■ Source text

I think we can all agree that sticking it to Bo Ryan is Doing It Right.  Mandatory Credit: (Nelson Chenault-US PRESSWIRE)
I think we can all agree that sticking it to Bo Ryan is Doing It Right. Mandatory Credit: (Nelson Chenault-US PRESSWIRE)

Ain't Nothin' Gonna Hold Me Down: Jarrod Uthoff wanted nothing more to do with Bo Ryan or Wisconsin. Bo Ryan's response to this was to be a gigantic feminine hygiene device, and initially insist that Uthoff was not allowed a waiver to transfer to basically an entire tenth of Division I, before backing down and trimming that list to just the Big Ten.

And now Uthoff's going to a Big Ten school anyway, flashing a defiant and principled middle finger to the entire system. Iowa is where Uthoff really wanted to be all along, and how he's sacking up and proving it; he'll have to pay his own way this year and sit out (for the second straight year).

■ Task directions
According to the source text, which school did Jarrod Uthoff really want to be at all along? Please answer in a few words.

■ Records provided
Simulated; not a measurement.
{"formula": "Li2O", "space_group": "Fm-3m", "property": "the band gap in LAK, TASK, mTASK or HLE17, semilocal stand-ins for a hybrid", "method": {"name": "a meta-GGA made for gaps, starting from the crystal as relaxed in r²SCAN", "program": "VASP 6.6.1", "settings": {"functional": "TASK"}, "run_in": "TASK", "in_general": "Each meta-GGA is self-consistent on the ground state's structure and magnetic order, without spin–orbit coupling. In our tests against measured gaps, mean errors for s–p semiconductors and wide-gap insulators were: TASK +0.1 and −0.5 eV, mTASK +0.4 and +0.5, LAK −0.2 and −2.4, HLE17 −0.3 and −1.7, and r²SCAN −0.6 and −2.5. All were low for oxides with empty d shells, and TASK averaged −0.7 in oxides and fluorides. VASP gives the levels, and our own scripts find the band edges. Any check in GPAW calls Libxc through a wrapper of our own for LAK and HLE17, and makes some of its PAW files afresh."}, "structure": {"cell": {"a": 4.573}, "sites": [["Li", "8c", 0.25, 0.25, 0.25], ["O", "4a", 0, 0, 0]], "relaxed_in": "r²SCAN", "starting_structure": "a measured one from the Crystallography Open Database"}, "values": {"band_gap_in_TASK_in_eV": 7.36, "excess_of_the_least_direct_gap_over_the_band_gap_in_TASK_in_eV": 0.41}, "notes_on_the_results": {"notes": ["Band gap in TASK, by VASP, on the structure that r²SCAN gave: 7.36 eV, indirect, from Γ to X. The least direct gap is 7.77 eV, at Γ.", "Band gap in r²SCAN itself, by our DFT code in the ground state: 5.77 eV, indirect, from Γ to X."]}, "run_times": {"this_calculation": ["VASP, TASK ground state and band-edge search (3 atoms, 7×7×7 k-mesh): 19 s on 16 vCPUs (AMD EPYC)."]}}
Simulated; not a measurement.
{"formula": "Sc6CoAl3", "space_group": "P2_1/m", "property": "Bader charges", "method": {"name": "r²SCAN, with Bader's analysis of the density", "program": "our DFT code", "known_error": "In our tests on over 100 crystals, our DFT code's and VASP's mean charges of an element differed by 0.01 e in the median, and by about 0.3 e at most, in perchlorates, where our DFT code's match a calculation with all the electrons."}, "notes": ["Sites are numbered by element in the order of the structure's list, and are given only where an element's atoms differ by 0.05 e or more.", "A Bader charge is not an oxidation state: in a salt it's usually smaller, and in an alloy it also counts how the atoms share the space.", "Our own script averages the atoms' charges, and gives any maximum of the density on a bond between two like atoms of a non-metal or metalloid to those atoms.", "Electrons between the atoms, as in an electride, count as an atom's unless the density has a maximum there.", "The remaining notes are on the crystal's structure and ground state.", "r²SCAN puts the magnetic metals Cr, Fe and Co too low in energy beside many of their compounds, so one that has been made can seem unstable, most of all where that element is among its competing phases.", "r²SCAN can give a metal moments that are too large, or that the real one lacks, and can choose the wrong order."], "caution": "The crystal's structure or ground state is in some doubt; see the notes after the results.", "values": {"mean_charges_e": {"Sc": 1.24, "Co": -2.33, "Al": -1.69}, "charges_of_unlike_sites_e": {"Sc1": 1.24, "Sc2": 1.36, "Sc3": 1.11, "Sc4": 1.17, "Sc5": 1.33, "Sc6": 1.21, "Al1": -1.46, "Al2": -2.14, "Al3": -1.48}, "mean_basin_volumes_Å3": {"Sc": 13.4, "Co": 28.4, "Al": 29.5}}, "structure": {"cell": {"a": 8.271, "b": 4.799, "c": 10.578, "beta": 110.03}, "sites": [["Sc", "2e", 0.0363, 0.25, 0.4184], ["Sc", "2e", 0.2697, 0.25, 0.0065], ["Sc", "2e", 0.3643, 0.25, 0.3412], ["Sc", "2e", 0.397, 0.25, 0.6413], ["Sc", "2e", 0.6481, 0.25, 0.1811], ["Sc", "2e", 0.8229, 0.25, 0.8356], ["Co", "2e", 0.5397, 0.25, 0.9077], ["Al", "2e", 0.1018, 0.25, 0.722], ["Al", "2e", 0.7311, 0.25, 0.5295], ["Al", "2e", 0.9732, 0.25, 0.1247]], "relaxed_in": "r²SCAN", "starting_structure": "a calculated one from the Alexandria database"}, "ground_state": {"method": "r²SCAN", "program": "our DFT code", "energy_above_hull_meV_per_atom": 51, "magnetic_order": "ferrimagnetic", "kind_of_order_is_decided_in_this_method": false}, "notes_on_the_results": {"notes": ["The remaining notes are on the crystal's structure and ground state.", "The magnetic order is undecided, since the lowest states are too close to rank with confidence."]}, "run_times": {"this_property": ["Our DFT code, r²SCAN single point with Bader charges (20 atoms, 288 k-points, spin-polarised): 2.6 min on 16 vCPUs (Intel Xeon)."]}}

* * *

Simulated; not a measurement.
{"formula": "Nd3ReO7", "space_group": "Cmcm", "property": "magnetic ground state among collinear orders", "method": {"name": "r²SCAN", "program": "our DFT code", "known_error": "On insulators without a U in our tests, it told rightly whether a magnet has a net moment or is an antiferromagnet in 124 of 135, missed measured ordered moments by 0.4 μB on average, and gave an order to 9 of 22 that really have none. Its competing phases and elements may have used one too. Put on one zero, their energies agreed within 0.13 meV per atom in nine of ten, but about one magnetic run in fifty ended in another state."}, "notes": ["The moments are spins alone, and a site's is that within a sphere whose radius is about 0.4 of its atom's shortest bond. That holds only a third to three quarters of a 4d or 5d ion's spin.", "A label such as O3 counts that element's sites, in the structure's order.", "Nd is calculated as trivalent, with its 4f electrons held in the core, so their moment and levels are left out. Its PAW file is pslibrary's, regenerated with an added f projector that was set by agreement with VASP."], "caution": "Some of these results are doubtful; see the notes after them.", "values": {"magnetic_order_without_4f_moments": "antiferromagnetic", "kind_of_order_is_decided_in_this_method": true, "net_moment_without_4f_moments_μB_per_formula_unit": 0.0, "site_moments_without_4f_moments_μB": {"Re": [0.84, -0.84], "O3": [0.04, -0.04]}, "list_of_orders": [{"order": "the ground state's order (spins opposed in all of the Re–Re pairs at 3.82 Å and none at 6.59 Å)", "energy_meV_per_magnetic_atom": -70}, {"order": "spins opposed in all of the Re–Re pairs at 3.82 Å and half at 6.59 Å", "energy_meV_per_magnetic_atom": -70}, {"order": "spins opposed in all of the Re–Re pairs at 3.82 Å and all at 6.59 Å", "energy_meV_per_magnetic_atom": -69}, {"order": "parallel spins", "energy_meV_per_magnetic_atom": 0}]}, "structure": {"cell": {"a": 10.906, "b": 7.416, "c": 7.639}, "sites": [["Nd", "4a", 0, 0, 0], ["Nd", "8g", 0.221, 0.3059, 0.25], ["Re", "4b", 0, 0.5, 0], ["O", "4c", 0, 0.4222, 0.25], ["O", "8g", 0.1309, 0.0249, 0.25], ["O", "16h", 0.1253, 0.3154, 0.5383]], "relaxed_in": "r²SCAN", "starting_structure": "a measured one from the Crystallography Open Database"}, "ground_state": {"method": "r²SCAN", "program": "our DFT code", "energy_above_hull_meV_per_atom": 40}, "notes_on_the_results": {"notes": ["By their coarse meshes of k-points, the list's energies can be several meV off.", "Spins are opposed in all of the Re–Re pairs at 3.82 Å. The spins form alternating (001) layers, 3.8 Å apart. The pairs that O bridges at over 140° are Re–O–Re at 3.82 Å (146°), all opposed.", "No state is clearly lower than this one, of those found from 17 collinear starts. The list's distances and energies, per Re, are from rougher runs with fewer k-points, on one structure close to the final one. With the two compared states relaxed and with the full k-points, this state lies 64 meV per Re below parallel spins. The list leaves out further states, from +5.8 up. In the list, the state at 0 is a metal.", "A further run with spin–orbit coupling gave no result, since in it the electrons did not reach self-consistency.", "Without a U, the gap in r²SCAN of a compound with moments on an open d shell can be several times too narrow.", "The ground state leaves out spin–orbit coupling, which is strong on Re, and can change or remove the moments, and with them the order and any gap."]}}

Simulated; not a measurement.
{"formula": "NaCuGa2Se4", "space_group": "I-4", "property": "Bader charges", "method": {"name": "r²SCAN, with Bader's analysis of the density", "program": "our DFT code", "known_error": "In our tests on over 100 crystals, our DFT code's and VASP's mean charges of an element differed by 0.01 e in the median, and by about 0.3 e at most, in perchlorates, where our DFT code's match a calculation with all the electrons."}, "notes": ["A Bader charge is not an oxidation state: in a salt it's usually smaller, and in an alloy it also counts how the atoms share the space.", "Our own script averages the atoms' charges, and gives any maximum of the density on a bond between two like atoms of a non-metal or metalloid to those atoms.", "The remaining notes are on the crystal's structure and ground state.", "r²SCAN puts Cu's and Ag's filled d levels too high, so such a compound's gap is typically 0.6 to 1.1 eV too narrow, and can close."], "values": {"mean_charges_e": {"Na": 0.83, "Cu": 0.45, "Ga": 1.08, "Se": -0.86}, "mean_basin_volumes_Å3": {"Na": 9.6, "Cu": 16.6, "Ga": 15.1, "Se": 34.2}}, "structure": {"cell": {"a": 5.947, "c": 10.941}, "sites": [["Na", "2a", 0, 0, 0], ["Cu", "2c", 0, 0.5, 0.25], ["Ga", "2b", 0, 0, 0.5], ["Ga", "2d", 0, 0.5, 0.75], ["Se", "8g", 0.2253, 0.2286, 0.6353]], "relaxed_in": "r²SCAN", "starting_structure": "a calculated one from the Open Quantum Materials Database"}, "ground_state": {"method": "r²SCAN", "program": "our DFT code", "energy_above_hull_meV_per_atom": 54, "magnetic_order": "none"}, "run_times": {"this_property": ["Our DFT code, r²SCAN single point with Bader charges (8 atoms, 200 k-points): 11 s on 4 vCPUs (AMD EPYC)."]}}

■ Answer below
Iowa